Published on May 16, 2008

Jere Hochman.

Schools Superintendent Jere Hochman is a finalist for a position in Bedford, N.Y., according to the Bedford Central School District's Web site.

The School Committee for the Westchester County district met Wednesday to approve authorization to negotiate the terms of the employment agreement with Hochman.

Hochman was chosen from an applicant pool of 49. The outgoing superintendent is Debra Jackson. Hochman and Jackson are officers of the Minority Student Achievement Network, an educators' group dedicated to closing the achievement gap between white students and students of color.

The proposed salary for the superintendent in the Bedford Central School District budget is $261,700. Hochman's current salary is $134,583.
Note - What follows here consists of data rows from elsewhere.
A fitted model's guesses for materials that may not exist (not calculations)

With ML-r²SCAN+rVV10, we obtain for MgBi4O9 (space group P1) a mean lattice thermal conductivity with one isotope of each element at 300 K by the Boltzmann equation in r2SCAN of 1.98 W/(m K). With ML-r²SCAN with HSE06 band edges, we obtain for an O(F) center in Cs3Zn2F7 (space group I4/mmm) (at the defect's most favorable μ limit) (remark: further charges may be stable) a formation energy with Fermi level in mid gap of 1.44 eV. Calculations on a solid solution of cadmium in iridium at a temperature of 750 K with ML-DFT (r2SCAN) yield a free energy of segregation to grain boundaries of -0.80 eV. With ML-hybrid DFT (HSE06), we obtain for amorphous Y51Al43Sr6 oxide (remark: a learned potential made the glass) an estimated gap with tail states of 5.05 eV. Calculations on Au(001) on CeO2(111) (fluorite structure) with ML-r²SCAN+rVV10 (remark: this method failed a lab check) yield a work of separation of 0.86 J/m². With ML-r²SCAN+rVV10, we obtain for BiF3 (space group R-3) a hole mass of 3.5 m_e. With ML-r²SCAN+rVV10, we obtain for amorphous 23.1B2O3·46.2SiO2·16.8Al2O3·14SrO (remark: a learned potential made the glass) a density of 2.53 g/cm³. Calculations on BaSrTi2O6(110) [perovskite (100)] with an AlP(100) overlayer with ML-r²SCAN+rVV10 with HSE06 band edges yield a valence offset (film less substrate) of 2.12 eV. With an ML model of a dielectric-dependent hybrid + SOC, we obtain for β-Ga2O3/β-AlGa0.75In0.25O3 grown on β-Al0.75In0.5Ga0.75O3(010) (remark: this method failed a lab check) an electron barrier from the first layer into the second of 0.62 eV. Calculations on Cd2I3Cl3 (space group C2) with ML-r²SCANh (remark: without LO-TO splitting) yield a top optical phonon of 243 cm⁻¹. With ML-DFT (r2SCAN), we obtain for the Au3Ga–ZrO2 interface (remark: a learned potential made the glass) a unrelaxed work of separation of 0.97 J/m². With ML-r²SCAN+rVV10, we obtain for amorphous Hf66Sr34 oxide (remark: a learned potential made the glass) a formation energy of -3.63 eV/atom. Calculations on YMnSb2 (space group P4/nmm) with ML-r²SCAN+rVV10 yield a bulk modulus of 68 GPa. Calculations on the MgEr/GaP(110) metal-semiconductor junction with ML-r²SCAN with HSE06 band edges (remark: this method failed a lab check; 4f levels left out) yield an electron barrier of 1.09 eV. With ML-r²SCAN on a learned potential's paths, we obtain for vacancy-mediated tin self-diffusion in tin (space group I4_1/amd) (path: the easiest) a migration barrier of 0.15 eV. With ML-r²SCAN+rVV10, we obtain for I4/mmm Pt2Si(101) on Cmc21 Sr2Nb2O7(010) (remark: this method failed a lab check) a work of separation of 0.73 J/m². Calculations on ScAl3As4 (space group Cc) with ML-r²SCAN+rVV10 yield a hole mass of 1.06 m_e. With ML-r²SCAN+rVV10, we obtain for (NH4)2Ge(C2O4)2·2H2O (space group P2_1/c) an energy of formation of -0.98 eV per atom. With ML-DFT (r2SCAN), we obtain for amorphous Si18Te43As39 (remark: a learned potential made the glass) a static dielectric constant of 15.1. With ML-DFT (r2SCAN), we obtain for the crystalline HfC–Al2O3 interface (remark: a learned potential made the glass) a unrelaxed work of separation of 1.47 J/m². Calculations on interstitial O in Ba2CdO3 (space group C2/c) with ML-r²SCAN with HSE06 band edges (remark: further charges may be stable) yield a transition level above valence band (0/-1) of 1.82 eV. With ML-DFT (r2SCAN), we obtain for the (12-1) facet of HfPaCr7SiGe (space group P2_1) a work function of 3.88 eV. Calculations on monolayer α-In2Se3 (tetrahedral In down) on Pt3Sn(111) with ML-r²SCAN+rVV10 with HSE06 band edges (remark: this method failed a lab check) yield an electron barrier of 0.74 eV. With ML-r²SCANh, we obtain for Mn2(AsO4)(OH) (space group Pnnm) an electronic permittivity of 3.12. Calculations on the (101) facet of SrH(OH) (space group P4/nmm) with ML-DFT (r2SCAN) yield a surface energy of 0.42 J/m². Calculations on Zr2SnF2 (space group P6_3/mmc) with ML-DFT (r2SCAN) yield a shear modulus of 45.0 GPa. Calculations on Ra2NiF6 (space group I4/mmm) with ML-r²SCAN+U+rVV10 yield an energy of formation of -3.53 eV per atom. Calculations on amorphous 42.9La2O3·51.4SiO2·5.7TiO2 with ML-DFT (r2SCAN) (remark: a learned potential made the glass) yield an estimated gap with tail states of 4.10 eV. With ML-RPBE, we obtain for the (110) facet of Cu2MgSrTe4 (space group I-42m) an adsorption energy of CO by RPBE of -0.45 eV. Calculations on KGaSe2 (space group I4/mcm) with ML-hybrid DFT (HSE06) yield an estimated band gap of 2.82 eV. With ML-DFT (r2SCAN), we obtain for MgPt2AuO6 (space group Cmmm) a plasma frequency of 2.17 eV. With ML-r²SCAN+rVV10, we obtain for Ir4Zn2SnAl (space group P4/mmm) an energy of formation of -0.46 eV per atom.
# Estimates from a network trained on simulations for known or invented materials (not first-principles results)

At the ML-r2SCAN with HSE06 band edges level, YZn on CdZnTe2(001) (remark: this method failed a lab check) shows an n-type Schottky barrier height of 0.35 eV.
At the ML-r2SCAN with HSE06 band edges level, a TaPt₃/Si(111) Schottky junction, with segregated Ga (remark: this method failed a lab check) shows an n-type Schottky barrier height of 0.72 eV.
At the ML-r2SCAN with HSE06 band edges level, a CrB/AlP(110) Schottky junction (remark: this method failed a lab check) shows an n-type Schottky barrier height of 0.59 eV.
According to ML-r2SCAN with HSE06 band edges, a ScIn₃/Ge(110) Schottky junction (remark: this method failed a lab check) has an n-type Schottky barrier height of 0.45 eV.
According to ML-r2SCAN with HSE06 band edges, a Be₄B/ZnO(101̄0) Schottky junction (remark: this method failed a lab check) has an n-type Schottky barrier height of -0.38 eV.
At the ML-r2SCAN with HSE06 band edges level, a CoAl/c-BN(001) Schottky junction (remark: this method failed a lab check) shows an n-type Schottky barrier height of 2.90 eV.
At the ML-r2SCAN with HSE06 band edges level, a Pd₃Pb/Si(111) Schottky junction, with segregated Er (remark: this method failed a lab check; 4f levels left out) shows an n-type Schottky barrier height of 0.49 eV.
At the ML-r2SCAN with HSE06 band edges level, an YNi₃/AlGaAs₂(001) Schottky junction (remark: this method failed a lab check) shows an n-type Schottky barrier height of 0.55 eV.
According to ML-r2SCAN with HSE06 band edges, a ZrRu₂/AlGaN₂(0001̄) Schottky junction (remark: this method failed a lab check) has an n-type Schottky barrier height of 1.26 eV.
According to ML-r2SCAN with HSE06 band edges, Hf on diamond(001) (remark: this method failed a lab check) has an n-type Schottky barrier height of 3.83 eV.
At the ML-r2SCAN with HSE06 band edges level, a Zr₂Rh/CdZnTe₂(001) Schottky junction (remark: this method failed a lab check) shows an n-type Schottky barrier height of 0.62 eV.
At the ML-r2SCAN with HSE06 band edges level, a Nb₃Sn/GaN(0001) Schottky junction (remark: this method failed a lab check) shows an n-type Schottky barrier height of 0.68 eV.
According to ML-r2SCAN with HSE06 band edges, a LaCu₂/Si(111) Schottky junction (remark: this method failed a lab check) has an n-type Schottky barrier height of 0.36 eV.
According to ML-r2SCAN with HSE06 band edges, a MoIr₃/GaP(110) Schottky junction (remark: this method failed a lab check) has an n-type Schottky barrier height of 1.09 eV.
At the ML-r2SCAN with HSE06 band edges level, a La₃In/AlAs(001) Schottky junction (remark: this method failed a lab check) shows an n-type Schottky barrier height of 0.33 eV.
At the ML-r2SCAN with HSE06 band edges level, Ni2In on GaN(0001) (remark: this method failed a lab check) shows an n-type Schottky barrier height of 0.83 eV.
At the ML-r2SCAN with HSE06 band edges level, a TaC/ZnO(101̄0) Schottky junction (remark: this method failed a lab check) shows an n-type Schottky barrier height of -0.22 eV.
At the ML-r2SCAN with HSE06 band edges level, ScCu on BP(001) (remark: this method failed a lab check) shows an n-type Schottky barrier height of 0.71 eV.
At the ML-r2SCAN with HSE06 band edges level, a TiSb/c-BN(001) Schottky junction (remark: this method failed a lab check) shows an n-type Schottky barrier height of 2.97 eV.
According to ML-r2SCAN with HSE06 band edges, a HfOs/Si(111) Schottky junction, with segregated In (remark: this method failed a lab check) has an n-type Schottky barrier height of 0.43 eV.
According to ML-r2SCAN with HSE06 band edges, an YB₁₂/4H-SiC(0001) Schottky junction (remark: this method failed a lab check) has an n-type Schottky barrier height of 1.19 eV.
According to ML-r2SCAN with HSE06 band edges, a Hf₅Sn₃/Ga₂AsSb(001) Schottky junction (remark: this method failed a lab check) has an n-type Schottky barrier height of 0.12 eV.
According to ML-r2SCAN with HSE06 band edges, Ru2Si on AlN(000-1) (remark: this method failed a lab check) has an n-type Schottky barrier height of 2.51 eV.
According to ML-r2SCAN with HSE06 band edges, a MgCu₂/AlGaAs₂(110) Schottky junction (remark: this method failed a lab check) has an n-type Schottky barrier height of 0.86 eV.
A fitted model's guesses for materials that may not exist (not calculations):

| formula | method | remark | electron barrier from the first layer into the second [eV] |
|---|---|---|---|
| AlGaAs (62.5% Al)/InGaP (25% In) heterojunction on GaAs(001) | ML-HSE06+SOC | this method failed a lab check | -0.06 |
| ZnMgS (6.25% Zn)/GaAsP (12.5% P) heterojunction on InP(001) | ML-HSE06+SOC | this method failed a lab check | -0.78 |
| InAlN (25% In)/AlGaN (62.5% Al) heterojunction on Al0.8125Ga0.1875N(10−10) | ML-HSE06+SOC | this method failed a lab check | 0.76 |
| InAs0.125P0.875/In0.3125Ga0.6875P on GaP(001) | ML-HSE06+SOC | this method failed a lab check | 0.51 |
| SiGe (65.625% Ge)/SiGe (50% Ge) heterojunction on Si(001) | ML-HSE06+SOC | this method failed a lab check | -0.06 |
| InGaSb (81.25% In)/Zn0.0625Cd0.8125Mg0.125Te heterojunction on CdTe(001) | ML-HSE06+SOC | this method failed a lab check | 0.61 |
| AlAsSb (87.5% Sb)/InAsSb (12.5% Sb) heterojunction on GaSb(001) | ML-HSE06+SOC | this method failed a lab check | -1.36 |
| Si/CdMgSe (18.75% Cd) heterojunction on Si0.5Ge0.5(001) | ML-HSE06+SOC | this method failed a lab check | 0.48 |
| In0.625Ga0.375As0.9375Sb0.0625/In0.9375Al0.0625As0.25P0.75 heterojunction on In0.9375Al0.0625As(001) | ML-HSE06+SOC | this method failed a lab check | 0.40 |
| SiGe (25% Ge)/GeSn (6.25% Sn) heterojunction on Si0.3125Ge0.6875(001) | ML-HSE06+SOC | this method failed a lab check | 0.48 |
| Mg0.125Zn0.875O/In0.125Al0.8125Ga0.0625N on ZnO(0001) | ML-HSE06+SOC | this method failed a lab check | 0.77 |
| In0.5Ga0.5As0.9375Sb0.0625/In0.625Al0.375As0.75P0.25 on InP(110) | ML-HSE06+SOC | this method failed a lab check | 0.44 |
| MgSeTe (75% Te)/AlAsSb (87.5% Sb) heterojunction on InP(001) | ML-HSE06+SOC | this method failed a lab check | -0.15 |
| ZnCdSe (87.5% Zn)/GaAs heterojunction on Zn0.875Cd0.125Se(001) | ML-HSE06+SOC | this method failed a lab check | -0.06 |
| CdSSe (68.75% Se)/CdSSe (25% Se) heterojunction on GaSb(110) | ML-HSE06+SOC | this method failed a lab check | -0.01 |
| InGaP (50% In)/AlGaAs (18.75% Al) heterojunction on GaAs(001) | ML-HSE06+SOC | this method failed a lab check | -0.04 |
| Hg0.0625Zn0.9375S0.875Se0.125/ZnS heterojunction on Zn0.375Mg0.625S(001) | ML-HSE06+SOC | this method failed a lab check | 0.25 |
| In0.25Ga0.75As/Zn0.3125Mg0.6875Se on InP(001) | ML-HSE06+SOC | this method failed a lab check | 0.80 |
| InGaAs (37.5% In)/In0.25Al0.3125Ga0.4375As heterojunction on GaAs(110) | ML-HSE06+SOC | this method failed a lab check | 0.39 |
| AlSb/MgSTe (56.25% Te) heterojunction on InP(001) | ML-HSE06+SOC | this method failed a lab check | 0.14 |
| GaAsSb (12.5% Sb)/AlAsP (62.5% P) heterojunction on GaAs(001) | ML-HSE06+SOC | this method failed a lab check | -0.17 |
| In0.5Ga0.5P/In0.4375Al0.5625As on InP(001) | ML-HSE06+SOC | this method failed a lab check | 0.12 |
| In0.25Ga0.75As0.3125Sb0.6875/In0.5Al0.5As0.5Sb0.5 heterojunction on Al0.625Ga0.375As(001) | ML-HSE06+SOC | this method failed a lab check | 0.07 |
| InAlSb (18.75% In)/In0.5Ga0.5As0.1875P0.8125 heterojunction on AlP(001) | ML-HSE06+SOC | this method failed a lab check | 0.48 |
| In0.9375Al0.0625As0.875Sb0.125/InAsP (37.5% P) heterojunction on InP(001) | ML-HSE06+SOC | this method failed a lab check | 0.08 |
| GaAs/In0.0625Al0.375Ga0.5625As on GaAs(001) | ML-HSE06+SOC | this method failed a lab check | 0.26 |
| ZnCdSe (18.75% Zn)/HgMgS (68.75% Hg) heterojunction on Cd0.5625Mg0.4375S(001) | ML-HSE06+SOC | this method failed a lab check | -0.47 |
| ZnCdSe (43.75% Zn)/CdSeTe (18.75% Te) heterojunction on In0.9375Ga0.0625As(001) | ML-HSE06+SOC | this method failed a lab check | -0.16 |
| GaAsP (25% P)/ZnCdS (43.75% Zn) heterojunction on Ge(110) | ML-HSE06+SOC | this method failed a lab check | -0.40 |
| InAsP (56.25% P)/AlAsSb (31.25% Sb) heterojunction on InAs(001) | ML-HSE06+SOC | this method failed a lab check | 0.69 |
| In0.3125Ga0.6875As0.9375Sb0.0625/In0.9375Al0.0625As on GaAs(001) | ML-HSE06+SOC | this method failed a lab check | -0.20 |
| In0.625Ga0.375As0.875Sb0.125/Al0.625Ga0.375As0.4375Sb0.5625 heterojunction on GaSb(001) | ML-HSE06+SOC | this method failed a lab check | 1.07 |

amorphous SiO2/HfO2 with an oxide layer of 75% Ta and 25% Tb
functional: ML-r2SCAN meta-GGA
remark: a learned potential made the glass; this method failed a lab check; the HfO2 is largely crystalline
ΔVT: -0.156 V

amorphous SiO₂/HfO₂ with a mixed-oxide dipole layer (75% Rb, 25% Eu)
functional: ML-r2SCAN meta-GGA
remark: a learned potential made the glass; this method failed a lab check; the HfO2 is largely crystalline
ΔVT: -1.808 V

amorphous SiO₂/HfO₂ with a mixed-oxide dipole layer (75% Ta, 25% In)
functional: ML-r2SCAN meta-GGA
remark: a learned potential made the glass; this method failed a lab check; the HfO2 is largely crystalline
ΔVT: -0.159 V

amorphous SiO2/HfO2 with an oxide layer of 75% Nb and 25% B
functional: ML-r2SCAN meta-GGA
remark: a learned potential made the glass; this method failed a lab check; the HfO2 is largely crystalline
ΔVT: -0.222 V

amorphous SiO2/HfO2 with an oxide layer of 75% Dy and 25% Sr
functional: ML-r2SCAN meta-GGA
remark: a learned potential made the glass; this method failed a lab check; the HfO2 is largely crystalline
ΔVT: -0.622 V

amorphous SiO₂/HfO₂ with a mixed-oxide dipole layer (75% Gd, 25% W)
functional: ML-r2SCAN meta-GGA
remark: a learned potential made the glass; this method failed a lab check; the HfO2 is largely crystalline
ΔVT: -0.310 V

amorphous SiO₂/HfO₂ with a mixed-oxide dipole layer (75% W, 25% Sc)
functional: ML-r2SCAN meta-GGA
remark: a learned potential made the glass; this method failed a lab check; the HfO2 is largely crystalline
ΔVT: -0.156 V

amorphous SiO₂/HfO₂ with a mixed-oxide dipole layer (50% Ca, 50% Li)
functional: ML-r2SCAN meta-GGA
remark: a learned potential made the glass; this method failed a lab check; the HfO2 is largely crystalline
ΔVT: -0.865 V

amorphous SiO₂/HfO₂ with a mixed-oxide dipole layer (75% Eu, 25% Cs)
functional: ML-r2SCAN meta-GGA
remark: a learned potential made the glass; this method failed a lab check; the HfO2 is largely crystalline
ΔVT: -0.820 V

amorphous SiO2/HfO2 with an oxide layer of 75% Ag and 25% Sr
functional: ML-r2SCAN meta-GGA
remark: a learned potential made the glass; this method failed a lab check; the HfO2 is largely crystalline
ΔVT: -1.058 V

amorphous SiO₂/HfO₂ with a mixed-oxide dipole layer (75% Sn, 25% Nd)
functional: ML-r2SCAN meta-GGA
remark: a learned potential made the glass; this method failed a lab check; the HfO2 is largely crystalline
ΔVT: -0.168 V

amorphous SiO2/HfO2 with an oxide layer of 50% Ce and 50% Ga
functional: ML-r2SCAN meta-GGA
remark: a learned potential made the glass; this method failed a lab check; the HfO2 is largely crystalline
ΔVT: -0.279 V

amorphous SiO2/HfO2 with an oxide layer of 50% Dy and 50% Gd
functional: ML-r2SCAN meta-GGA
remark: a learned potential made the glass; this method failed a lab check; the HfO2 is largely crystalline
ΔVT: -0.416 V

amorphous SiO₂/HfO₂ with a mixed-oxide dipole layer (75% Sm, 25% Ga)
functional: ML-r2SCAN meta-GGA
remark: a learned potential made the glass; this method failed a lab check; the HfO2 is largely crystalline
ΔVT: -0.390 V

amorphous SiO₂/HfO₂ with a mixed-oxide dipole layer (75% Te, 25% W)
functional: ML-r2SCAN meta-GGA
remark: a learned potential made the glass; this method failed a lab check; the HfO2 is largely crystalline
ΔVT: -0.840 V

amorphous SiO₂/HfO₂ with a mixed-oxide dipole layer (75% Y, 25% Dy)
functional: ML-r2SCAN meta-GGA
remark: a learned potential made the glass; this method failed a lab check; the HfO2 is largely crystalline
ΔVT: -0.390 V

amorphous SiO₂/HfO₂ with a mixed-oxide dipole layer (75% Ca, 25% Ti)
functional: ML-r2SCAN meta-GGA
remark: a learned potential made the glass; this method failed a lab check; the HfO2 is largely crystalline
ΔVT: -0.660 V

amorphous SiO₂/HfO₂ with a mixed-oxide dipole layer (75% Yb, 25% Ba)
functional: ML-r2SCAN meta-GGA
remark: a learned potential made the glass; this method failed a lab check; the HfO2 is largely crystalline
ΔVT: -0.629 V

amorphous SiO₂/HfO₂ with a mixed-oxide dipole layer (50% Lu, 50% P)
functional: ML-r2SCAN meta-GGA
remark: a learned potential made the glass; this method failed a lab check; the HfO2 is largely crystalline
ΔVT: -0.267 V

amorphous SiO₂/HfO₂ with a mixed-oxide dipole layer (75% V, 25% Mg)
functional: ML-r2SCAN meta-GGA
remark: a learned potential made the glass; this method failed a lab check; the HfO2 is largely crystalline
ΔVT: -0.198 V

amorphous SiO₂/HfO₂ with a mixed-oxide dipole layer (75% Pm, 25% Mg)
functional: ML-r2SCAN meta-GGA
remark: a learned potential made the glass; this method failed a lab check; the HfO2 is largely crystalline
ΔVT: -0.521 V

amorphous SiO2/HfO2 with an oxide layer of 50% Pb and 50% Sn
functional: ML-r2SCAN meta-GGA
remark: a learned potential made the glass; this method failed a lab check; the HfO2 is largely crystalline
ΔVT: -0.517 V

amorphous SiO₂/HfO₂ with a mixed-oxide dipole layer (75% Ga, 25% B)
functional: ML-r2SCAN meta-GGA
remark: a learned potential made the glass; this method failed a lab check; the HfO2 is largely crystalline
ΔVT: 0.097 V

amorphous SiO₂/HfO₂ with a mixed-oxide dipole layer (75% Zr, 25% Dy)
functional: ML-r2SCAN meta-GGA
remark: a learned potential made the glass; this method failed a lab check; the HfO2 is largely crystalline
ΔVT: -0.156 V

Estimates from a network trained on simulations for known or invented materials:

1. IrMo2S6 (space group P-6m2): ML-r2SCAN+rVV10 (remark: without LO-TO splitting) highest optical phonon frequency at Γ 455 1/cm
2. Sr7Ga6SF30 (space group R-3, No. 148): ML-r²SCAN (remark: without LO-TO splitting) highest optical phonon frequency at Γ 591 1/cm
3. cesium nickel thorium sulfide Cs2NiThS4 (space group P2_1/c, No. 14): ML-r2SCAN+rVV10 (remark: without LO-TO splitting) highest optical phonon frequency at Γ 355 1/cm
4. gadolinium bismuth aluminum oxide Gd8BiAl7O24 (space group P2/m, No. 10): ML-r²SCAN (remark: without LO-TO splitting) highest optical phonon frequency at Γ 757 1/cm
5. Pu3Rh2Br9 (space group P63/m): ML-r2SCAN+U+rVV10 (remark: without LO-TO splitting) highest optical phonon frequency at Γ 222 1/cm
6. intermetallic NpCoAl (space group P-62m, No. 189): ML-r²SCAN (remark: without LO-TO splitting) highest optical phonon frequency at Γ 304 1/cm
7. iron scandium selenide FeScSe3 (space group Ibam, No. 72): ML-r2SCAN+rVV10 (remark: without LO-TO splitting) highest optical phonon frequency at Γ 302 1/cm
8. Nd3MnAlS7 (space group P63): ML-r²SCAN (remark: without LO-TO splitting) highest optical phonon frequency at Γ 474 1/cm
9. BiOS (space group I4/mmm, No. 139): ML-r2SCAN+rVV10 (remark: without LO-TO splitting) highest optical phonon frequency at Γ 527 1/cm
10. Cr2CuPdAu2F16 (space group P-1, No. 2): ML-r2SCAN+U (remark: without LO-TO splitting) highest optical phonon frequency at Γ 625 1/cm
11. Mg2AlVGeO8 (space group R3, No. 146): ML-r²SCAN (remark: without LO-TO splitting) highest optical phonon frequency at Γ 850 1/cm
12. calcium digermanide (CaGe2) (space group R-3m, No. 166): ML-r²SCAN (remark: without LO-TO splitting) highest optical phonon frequency at Γ 252 1/cm
13. potassium yttrium oxide KY2O5 (space group Cmc2_1, No. 36): ML-r2SCAN+U (remark: without LO-TO splitting) highest optical phonon frequency at Γ 1086 1/cm
14. BiMn(GaO3)2 (space group P-1, No. 2): ML-r2SCAN+U (remark: without LO-TO splitting) highest optical phonon frequency at Γ 716 1/cm
15. KRaY3Ge2O10 (space group Fd-3m, No. 227): ML-PBE0 (remark: without LO-TO splitting) highest optical phonon frequency at Γ 792 1/cm
16. potassium indium oxide KInO2 (space group R-3m, No. 166): ML-r²SCAN (remark: without LO-TO splitting) highest optical phonon frequency at Γ 499 1/cm
17. silver calcium vanadium oxide AgCaV2O7 (space group C2, No. 5): ML-r2SCAN+U (remark: without LO-TO splitting) highest optical phonon frequency at Γ 928 1/cm
18. lithium manganese cobalt oxide Li8Mn3Co3O15 (space group P2_1, No. 4): ML-r2SCAN+U (remark: without LO-TO splitting) highest optical phonon frequency at Γ 701 1/cm
19. Li2FeGeSe4 (space group I-42m): ML-r²SCAN (remark: without LO-TO splitting) highest optical phonon frequency at Γ 330 1/cm
20. Rb3BN2 (space group C2/c, No. 15): ML-r2SCAN+rVV10 (remark: without LO-TO splitting) highest optical phonon frequency at Γ 1762 1/cm
21. ordered Mg0.5Zn0.5BeTe2 (space group C222_1, No. 20): ML-r2SCAN+rVV10 (remark: without LO-TO splitting) highest optical phonon frequency at Γ 467 1/cm
22. Cu2BeGeSe4 (space group Pmn2_1, No. 31): ML-r²SCAN (remark: without LO-TO splitting) highest optical phonon frequency at Γ 478 1/cm
23. hafnium iron nickel phosphide Hf8Fe7NiP8 (space group Cmm2, No. 35): ML-r²SCAN (remark: without LO-TO splitting) highest optical phonon frequency at Γ 399 1/cm
24. gadolinium borate (GdBO3) (space group P-1, No. 2): ML-r²SCAN (remark: without LO-TO splitting) highest optical phonon frequency at Γ 1375 1/cm
25. silver indium zirconium sulfide AgInZrS4 (space group Imma, No. 74): ML-r2SCAN+rVV10 (remark: without LO-TO splitting) highest optical phonon frequency at Γ 360 1/cm
26. zirconium sulfide Zr2S (space group Pnnm, No. 58): ML-r²SCAN (remark: without LO-TO splitting) highest optical phonon frequency at Γ 334 1/cm
27. SrBiRuFeO6 (space group Pc, No. 7): ML-r2SCAN+U (remark: without LO-TO splitting) highest optical phonon frequency at Γ 692 1/cm
28. lutetium cobalt carbide LuCoC2 (space group Amm2, No. 38): ML-r²SCAN (remark: without LO-TO splitting) highest optical phonon frequency at Γ 1380 1/cm
29. strontium tantalum manganese oxide SrTa2Mn3O10 (space group C2/c, No. 15): ML-r2SCAN+U (remark: without LO-TO splitting) highest optical phonon frequency at Γ 813 1/cm
30. MnV(PO4)2F2 (space group P-1): ML-r2SCAN+U (remark: without LO-TO splitting) highest optical phonon frequency at Γ 1152 1/cm
31. magnesium fluoride (MgF2) (space group I-42d, No. 122): ML-r²SCAN (remark: without LO-TO splitting) highest optical phonon frequency at Γ 567 1/cm
32. lead metaborate (PbB2O4) (space group Ama2, No. 40): ML-r²SCAN (remark: without LO-TO splitting) highest optical phonon frequency at Γ 1142 1/cm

Bedford, described in a New York Times story, is a community with "expansive estates and horse-country elegance," has a high school, middle school and five elementary schools with a student profile similar to Amherst's. About 20 percent are Hispanic.

Andrew Churchill, chairman of the Amherst School Committee, said the committee likely would seek an interim superintendent to begin in the fall, if Hochman were to leave.

A lifelong Missouri resident, Hochman came to Amherst from the Parkway School District, outside St. Louis, in 2003. "I was one of those teachers hired in the years Parkway was hiring 200 teachers a year (1974)," he wrote on the occasion of the district's 50th anniversary. "I went right from college and student teaching at West Jr. (high school) to teaching at West Jr. at the ripe age of 21."

At a recent forum on desegregation at Hampshire College, Hochman spoke proudly of his participation in the country's largest busing program under a court-ordered desegregation plan by which 13,000 inner-city students from Saint Louis attended suburban schools.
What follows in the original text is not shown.